We find this decision of the district court to be correct. In both the state action and the federal Title VII action of the plaintiff against the defendant, the ultimate dispositive factual issue was the same: Had the plaintiff been discriminatorily denied permanent employment because of his national origin? That issue was resolved against the appellant after a full hearing and trial in the state court action. Such resolution of the issue in a court of competent jurisdiction in an action begun by the appellant against the defendant precludes the subsequent relitigation of that issue in any action between the same parties, whether in a state or a federal court. Bound under collateral estoppel principles by the adverse decision of the prior state court on the dispositive factual issue whether there had been discrimination on account of his racial origin in the denial of permanent employment to the appellant by the appellee Board, there was no factual basis on which the plaintiff might prevail in his Title VII action and the district court did not err in dismissing that action. Nash Cty. Bd. of Ed. v. Biltmore Co., 640 F.2d 484, 486 (4th Cir. 1981), cert. denied, - U.S. -, 102 S.Ct. 359, 70 L.Ed.2d 188; see, also, Azalea Drive-In Theatre, Inc. v. Hanft, 540 F.2d 713, 715 (4th Cir.), cert. denied, 430 U.S. 941, 97 S.Ct. 1571, 51 L.Ed.2d 787 (1977) (“Under established principles of collateral estoppel, any issue of ultimate fact which was actually litigated and necessarily determined in a prior action cannot again be litigated between the same parties”).

Accordingly, for the foregoing reasons, the judgment of the district court is

AFFIRMED. 
      
      . This case is different from Kremer v.
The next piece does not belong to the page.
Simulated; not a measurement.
{"material": "amorphous Ti₅₆Nb₄₄ oxide", "nominal_atomic_percent": {"Nb": 13.66, "O": 68.94, "Ti": 17.39}, "how_its_cells_were_made": "The learned potential PET-MAD-S 1.6 cooled 6 melts of about 102 atoms (starting temperature 3300 to 3800 K) at 73 to 84 K/ps, with its pressure corrected to DFT's, to 45% of their starting temperature, and then to 300 K in a few ps. VASP, in r²SCAN+rVV10 without spin, then relaxed each glass's atoms and volume at 0 K. Springs kept the hot anions from pairing. So fast a quench leaves more disorder than a real glass has, and the composition may really crystallise or unmix.", "cell": "Number 6 of 6. One cell's values scatter about the glass's.", "atoms_in_the_cell": {"Nb": 14, "O": 71, "Ti": 18}, "structure": {"method": "A learned potential's quench, last relaxed in r²SCAN+rVV10 by our DFT code.", "cubic_cell_side_angstrom": 10.848, "positions_angstrom": {"Nb": [[9.9, 3.75, 9.42], [4.65, 1.26, 7.48], [5.14, 7.44, 0.21], [7.54, 0.51, 5.69], [1.08, 9.37, 6.8], [7.95, 0.97, 8.87], [9.06, 10.62, 2.53], [10.38, 9.78, 9.68], [0.26, 1.69, 6.7], [7.6, 5.35, 7.77], [3.12, 3.24, 5.21], [2.04, 7.01, 2.18], [10.21, 7.76, 3.95], [8.76, 7.84, 0.93]], "O": [[3.37, 5.83, 2.89], [4.35, 2.94, 3.58], [5.05, 9.77, 3.92], [10.49, 8.6, 8.04], [8.25, 3.57, 3.66], [8.52, 10.5, 4.4], [9.52, 9.72, 0.75], [6.52, 1.39, 7.45], [8.73, 8.43, 2.85], [2.56, 4.24, 9.33], [7.14, 10.54, 2.14], [5.9, 3.72, 10.31], [2.51, 8.88, 5.49], [9.69, 7.81, 10.03], [1.18, 1.42, 1.77], [4.25, 9.4, 0.31], [10.65, 5.44, 10.14], [9.6, 0.76, 9.74], [7.08, 8.16, 0.52], [1.25, 6.97, 4.07], [3.19, 2.94, 0.83], [2.68, 8.68, 2.51], [10.18, 1.28, 3.29], [4.81, 0.86, 1.74], [6.65, 1.75, 4.66], [9.54, 6.11, 4.47], [2.72, 5.02, 5.54], [6.77, 1.06, 10.33], [4.83, 8.29, 7.05], [1.22, 7.12, 6.82], [5.81, 4.8, 7.84], [0.84, 0.19, 5.48], [7.47, 7.15, 7.36], [9.12, 3.72, 0.46], [7.76, 9.98, 8.53], [4.62, 10.64, 8.72], [1.56, 7.0, 9.26], [5.7, 8.04, 9.39], [6.58, 3.05, 1.84], [1.12, 9.56, 10.36], [9.75, 5.31, 7.94], [2.41, 9.32, 8.1], [4.6, 2.86, 6.24], [4.31, 7.29, 4.87], [2.05, 2.31, 6.56], [0.22, 2.75, 8.32], [5.97, 5.84, 1.08], [4.33, 5.88, 9.89], [7.79, 5.38, 9.71], [0.07, 9.74, 3.08], [6.44, 9.9, 6.21], [5.15, 7.96, 2.18], [10.41, 3.02, 5.56], [8.65, 5.97, 1.35], [6.03, 5.12, 3.93], [0.45, 2.96, 10.78], [8.74, 1.36, 1.42], [2.01, 2.31, 3.92], [0.36, 0.03, 7.92], [8.32, 3.02, 8.71], [2.86, 0.15, 3.02], [2.48, 0.77, 10.04], [10.43, 8.66, 5.49], [1.56, 5.39, 1.03], [3.97, 2.41, 8.84], [3.14, 7.21, 0.55], [7.97, 4.42, 6.17], [10.84, 7.09, 1.93], [3.88, 0.19, 6.15], [10.66, 3.98, 2.52], [8.98, 1.06, 6.83]], "Ti": [[6.62, 1.2, 1.28], [10.39, 2.37, 1.64], [3.18, 10.02, 9.7], [6.37, 3.37, 3.65], [3.23, 1.93, 2.4], [4.41, 9.32, 5.57], [10.74, 6.81, 8.62], [2.42, 5.83, 10.27], [7.18, 4.61, 0.47], [1.03, 0.41, 3.5], [9.24, 4.3, 4.89], [10.45, 5.21, 1.21], [6.41, 8.65, 7.81], [4.97, 6.52, 3.38], [2.26, 2.56, 10.22], [4.24, 9.83, 2.31], [2.42, 6.89, 5.52], [4.68, 4.19, 9.14]]}}, "density": {"method": "The volume that VASP's r²SCAN+rVV10 gave after the learned potential's quench.", "known_error": "It was 4% from the measured density (root mean square) in 45 oxide glasses and dense films.", "g_per_cm3": 4.29}, "thermal_conductivity": {"method": "Calculated by the harmonic theory of Allen and Feldman, in r²SCAN+rVV10 without spin, by our plane-wave PAW DFT code. That relaxed the cell's atoms again at its volume, to 0.003 eV/Å, and found its force constants by perturbation theory, at 500 eV and Γ. They were interpolated to 4×4×4 wavevectors, with the long-ranged forces of the Born charges. A mode's diffusivity sums its couplings to the others by the heat flux, and we gave that sum's delta function a Gaussian's standard deviation of 1.2 meV, which is four spacings of the lower half of the modes. The modes have Bose–Einstein statistics, and the structure is frozen at every temperature. Anharmonicity, the long free paths of sound waves, any electrons' heat and a film's interfaces are left out.", "known_error": "It usually reads low, and it failed its check on films. For about 55 bulk oxide glasses at room temperature, it gave a median 0.8 of the measured value, and 0.65 to 1.1 for eight in ten. About a quarter of those were measured as diffusivities, which we multiplied by our own heat capacities. For 19 oxide and nitride films the median was 0.8 too, but that range was 0.5 to 1.6, and it predicted the changes between one laboratory's films no better than assuming none. In–Zn and In–Ga–Zn oxides read 0.45 to 0.75, and no oxide of Hf or Zr could be checked. Other temperatures are nearly unchecked, and the cold values can be much lower still, as Si₃N₄'s was at 100 K.", "at_300_k_w_per_m_k": 0.991, "along_x_y_and_z_at_300_k_w_per_m_k": [0.874, 1.07, 1.02], "by_temperature_w_per_m_k": {"100 K": 0.47, "150 K": 0.669, "200 K": 0.813, "250 K": 0.916, "300 K": 0.991, "400 K": 1.09, "500 K": 1.14, "600 K": 1.18}}, "dielectric_response": {"method": "Perturbation theory in r²SCAN+rVV10 by our DFT code, on a shifted 2×2×2 mesh, with the ions' part from the harmonic modes at Γ. One soft mode can dominate that part in a cell.", "known_error": "These weren't themselves checked against measurements. In 356 oxide cells both constants were a median 2% above those of a method in VASP, whose static constant erred by about 25% against measured oxides. That one was 1.6 to 1.8 times too high for five of nine films with much La or Zr, and only 0.4 to 0.6 of the four highest measured constants, those of Nb₂O₅, SrTa₂O₆, LaLuO₃ and a bismuth borate.", "electronic_dielectric_constant": 5.24, "static_dielectric_constant": 25.4, "mean_born_charges_e": {"Nb": 6.34, "O": -2.6, "Ti": 5.31}}, "run_times": ["r²SCAN+rVV10 relaxation, perturbation theory with a field and Allen–Feldman sums in our DFT code (103 atoms): 675 s on 16 vCPUs (AMD EPYC)."]}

Chemical Const. Corp., 623 F.2d 786 (2d Cir. 1980), cert. granted, - U.S. -, 102 S.Ct. 382, 70 L.Ed.2d 203 (1981), and Sinicropi v. Nassau Cty., 601 F.2d 60, 62 (2d Cir. 1979). In both of those cases, the claim on which the federal action was predicated had been raised before and settled by the decision of an administrative board. That administrative decision was reviewable judicially, but only for substantiality of evidence, arbitrariness or capriciousness; there was no power in the reviewing court to conduct a de novo inquiry into the merits. In this case, on the contrary, the appellant’s state action represented a de novo judicial proceeding, with all the rights and safeguards normally available in a judicial proceeding.